Sunday, April 09, 2006

Found 'Gospel of Judas' paints alternate portrait of Jesus' betrayer

WASHINGTON (CNS) -- A gnostic writing long thought to have been lost, the Gospel of Judas, was put on display April 6 at the National Geographic Society in Washington. The document, a third-century Coptic translation of what had originally been written in Greek before 180 A.D., paints Judas in a more sympathetic light than his well-known role as Jesus' betrayer in the canonical Gospels. In it, Jesus said Judas would "exceed all" of the other disciples, "for you will sacrifice the man that clothes me" -- a reference to Judas' impending betrayal of Jesus. It is also an allusion to gnostic belief that held the spirit in higher esteem than the body, and that, through the liberation of Jesus' body, his spirit would be freed. The Gospel of Judas was mentioned in a book condemning heresies that was written by St.
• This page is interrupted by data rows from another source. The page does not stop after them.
DFT results

## Σ51 (117)[1-10] symmetric tilt grain boundary in rock-salt TiC
r²SCAN results
remark: not checked against measurements
work of separation to the crystal's plain, relaxed faces: 3.51 J/m²
work of cleaving the perfect crystal on the boundary's planes: 5.53 J/m²

## gaseous SiI3, name: triiodosilyl radical
ωB97X-D3(BJ) results
harmonic wavenumber (mode 1 of 6 in ascending order): 70 cm-1
harmonic wavenumber (mode 2 of 6 in ascending order): 71 cm-1
harmonic wavenumber (mode 3 of 6 in ascending order): 116 cm-1
harmonic wavenumber (mode 4 of 6 in ascending order): 291 cm-1
harmonic wavenumber (mode 5 of 6 in ascending order): 431 cm-1
harmonic wavenumber (mode 6 of 6 in ascending order): 431 cm-1

## Co(0001) (clean surface), Hf atom (in Cl3Hf; bonded to 3 Cl, and to 2 Co of the surface) of the adsorbed product of the step HfCl4 → HfCl3* + Cl*, coverage 1.19 × 10¹⁴ cm⁻²
PBEsol ΔSCF on r2SCAN+rVV10 geometries results
remark: not checked against measurements; the product may have lower forms; less sure for a transition metal in a compound
core-level Hf 4f7/2 binding-energy shift (relative to Hf bonded to 4 Cl in gaseous HfCl4, after adding the adsorbate-free surface's work function): -3.24 eV

## InSb-I, Ti$_\text{i}$ defect
r2SCAN+rVV10 with HSE06 band edges results
remark: an unsure finite-size correction; a lower state may be missing; spin-orbit coupling matters here, and is left out; less sure for a partly filled d or f shell; a charge may not be stable; this method missed its lab check
transition level above valence band (+3/+2): 0.00 eV
transition level below conduction band (+3/+2): 0.36 eV
transition level above valence band (+2/+1): 0.22 eV
transition level below conduction band (+2/+1): 0.14 eV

Irenaeus, bishop of Lyon, France, in 180 A.D. The find was touted at an April 6 press conference as one of the three most significant discoveries of sacred writings of the past century, along with the Dead Sea Scrolls, thousands of fragments of biblical and early Jewish documents discovered between 1947 and 1956, and the Nag Hammadi Library, a collection of 50 texts found in Egypt in 1945.